Question

1. the function $y = -16t^2 + 25$ represents the height $y$ (in feet) of a pinecone $t$ seconds after falling from a tree. (section 8.2)

a. after how many seconds does the pinecone hit the ground?
b. a second pinecone falls from a height of 36 feet. which pinecone hits the ground in the least amount of time? explain.

Explanation:

Part (a)

Step1: Set \( y = 0 \) (ground level)

When the pinecone hits the ground, its height \( y = 0 \). So we set up the equation:
\( 0=-16t^{2}+25 \)

Step2: Solve for \( t \)

First, rearrange the equation:
\( 16t^{2}=25 \)
Then, divide both sides by 16:
\( t^{2}=\frac{25}{16} \)
Take the square root of both sides. Since time \( t\geq0 \), we consider the positive square root:
\( t = \sqrt{\frac{25}{16}}=\frac{5}{4} = 1.25\)

Part (b)

Step1: Find the function for the second pinecone

The height function for a falling object (assuming no air resistance) is \( y=-16t^{2}+h_{0} \), where \( h_{0} \) is the initial height. For the second pinecone, \( h_{0} = 36 \), so its height function is \( y=-16t^{2}+36 \).

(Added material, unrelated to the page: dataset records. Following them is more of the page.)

First-principles data

crystal  space group  system  functional  remark  result
Ru2CoNi  No. 166  -  r2SCAN  doubtful  magnetic moment 0.4 μ_B/atom
Sc8As3Se4  No. 12  Sn(As) (site 2 of 2), 1 in 6  PET-MAD-S 1.6 (machine-learned potential)  -  substitution energy 2.3 eV
AlB2-type titanium diboride  No. 191  (10-11) surface plane, 12.1 Å film  HSE06  doubtful: it includes the strain energy of another functional's geometry  surface formation energy 3.4 J m⁻²
HfRhPdSn  No. 216  v(Hf)⁰, 32-atom cell  HISS  -  N(E) within ~0.4 eV of EF 0.433 states/eV per atom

First-principles data

Sr2HfTiO6 (P4/mmm), at 10 GPa by MACE-MPA-0 (machine-learned potential) -> volume 12.6 Å³ per atom
ordered W₀.₇₅Mo₀.₂₅O₃ (I4mm), +2.4% uniaxial strain along [100] by LAK -> volume 14.5 Å³ per atom
Mn₅Fe (Cm), +1.6% biaxial strain in the (100) plane by r2SCAN -> volume 10.5 Å³ per atom
Sn₄CSi₃ (Amm2) by r2SCAN -> volume 24.3 Å³ per atom
ordered Hf₀.₂₅Zr₀.₂₅Ti₁.₅Mn (I4/mmm), at 10 GPa by r2SCAN -> volume 14.4 Å³ per atom
AgBGeO₄ (I4̄) by r2SCAN -> volume 12.0 Å³ per atom
K2Cu (P6/mmm) by HSE06 -> volume 39.9 Å³ per atom
Ta₂W₄Mo (R3̄m), +1.2% uniaxial strain along [0001] by r2SCAN -> volume 16.5 Å³ per atom
karelianite (divanadium trioxide), +1% biaxial strain in the (11-20) plane by r²SCAN+rVV10 -> volume 10.0 Å³ per atom [experimental value: unstrained V2O3 (R-3c): volume 9.86 Å³/atom (diffraction)]
ruthenium monocarbide (Immm) by r²SCAN+SOC -> volume 10.6 Å³ per atom
BaBiSe₂F (P4/nmm), +1.5% uniaxial strain along [110] by PBEsol -> volume 26.7 Å³ per atom
C2N2Se3 (Pnma), at 1 GPa by LDA -> volume 18.1 Å³ per atom [experimental value: C2N2Se3 (Pnma) at ambient pressure: volume 21.32 Å³/atom (125 K, diffraction)]
ordered Tl₂Cd₀.₅Hg₀.₅S₂ (P2/m) by r2SCAN -> volume 28.6 Å³ per atom
RuRhCo₂Al₄ (I4/mmm), -0.75% biaxial strain in the (001) plane by r2SCAN -> volume 12.2 Å³ per atom
RbTiSe2 (C2/c) by r2SCAN -> volume 33.0 Å³ per atom
N-diniobium pentoxide by r²SCAN+D3(BJ)-ATM -> volume 14.1 Å³ per atom [experimental value: Nb2O5 (C2/c): volume 11.91 Å³/atom (diffraction)]
ordered Cs₂Rb₀.₅K₀.₅P (P6̄m2) by PET-MAD-S 1.6 (machine-learned potential) -> volume 43.1 Å³ per atom
Ag₃Sn (Imm2) by r²SCAN-L -> volume 19.4 Å³ per atom [experimental value: Ag3Sn (Pmmn): volume 18.49 Å³/atom (diffraction)]
Nb3VO8 (Pmmm), -2.4% uniaxial strain along [100] by PBEsol (remark: doubtful) -> volume 11.2 Å³ per atom
Au2Cu3 (R-3m) by PBEsol -> volume 14.0 Å³ per atom
ordered Ga₀.₅Al₁.₅NP (P3m1), -0.75% biaxial strain in the (11-20) plane by OFR2 -> volume 15.1 Å³ per atom
MgScAlTe₄ (I4̄), -1% uniaxial strain along [110] by PBEsol -> volume 33.2 Å³ per atom
WNi₅Al₄ (P4/mmm), +3% biaxial strain in the (001) plane by PBEsol -> volume 12.1 Å³ per atom
Na₂MgZrSeS₃ (C2/m), C2/m order with 50% unlike pairs by PET-OMAD-S (machine-learned potential) -> volume 20.5 Å³ per atom
Ca₃SiO (Imma), -3% biaxial strain in the (010) plane by PBEsol -> volume 19.3 Å³ per atom [experimental value: unstrained Ca3SiO (Pnma): volume 20.98 Å³/atom (diffraction)]
GaAl₆Sb₄As₃ (R3m) by HSE06 -> volume 26.4 Å³ per atom
Ga₂Al₄P₅As (P3m1), -1.5% biaxial strain in the (0001) plane by r2SCAN -> volume 20.3 Å³ per atom
permingeatite (Cu₃SbSe₄), -1% uniaxial strain along [001] by r2SCAN -> volume 22.6 Å³ per atom [experimental value: unstrained Cu3SbSe4 (I-42m): volume 22.59 Å³/atom (diffraction)]
TaNb₂Co₈Al (R3m), +1% uniaxial strain along [0001] by PBEsol -> volume 12.0 Å³ per atom
GeC (P3m1), -2% biaxial strain in the (0001) plane by r²SCAN+rVV10 -> volume 12.2 Å³ per atom
Hf₂RuAl₃ (P6₃/mmc) by HSEsol -> volume 16.4 Å³ per atom
SbNS₂F₆ (C2/m) by HSE06+D3 (remark: doubtful: two programs disagree under rev-vdW-DF2) -> volume 17.6 Å³ per atom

Step2: Find when the second pinecone hits the ground

Set \( y = 0 \):
\( 0=-16t^{2}+36 \)
Rearrange:
\( 16t^{2}=36 \)
Divide by 16:
\( t^{2}=\frac{36}{16}=\frac{9}{4} \)
Take the positive square root (since \( t\geq0 \)):
\( t=\sqrt{\frac{9}{4}}=\frac{3}{2}=1.5 \)

Step3: Compare the times

The first pinecone hits the ground at \( t = 1.25 \) seconds, and the second at \( t = 1.5 \) seconds. Since \( 1.25<1.5 \), the first pinecone (from 25 feet) hits the ground in less time. This is because a lower initial height means the object has less distance to fall, so it takes less time (assuming the same acceleration due to gravity, modeled by the \( - 16t^{2}\) term).

Answer:

s:
a. \(\frac{5}{4}\) seconds (or 1.25 seconds)
b. The first pinecone (from 25 feet) hits the ground in the least amount of time because it takes 1.25 seconds, while the second takes 1.5 seconds.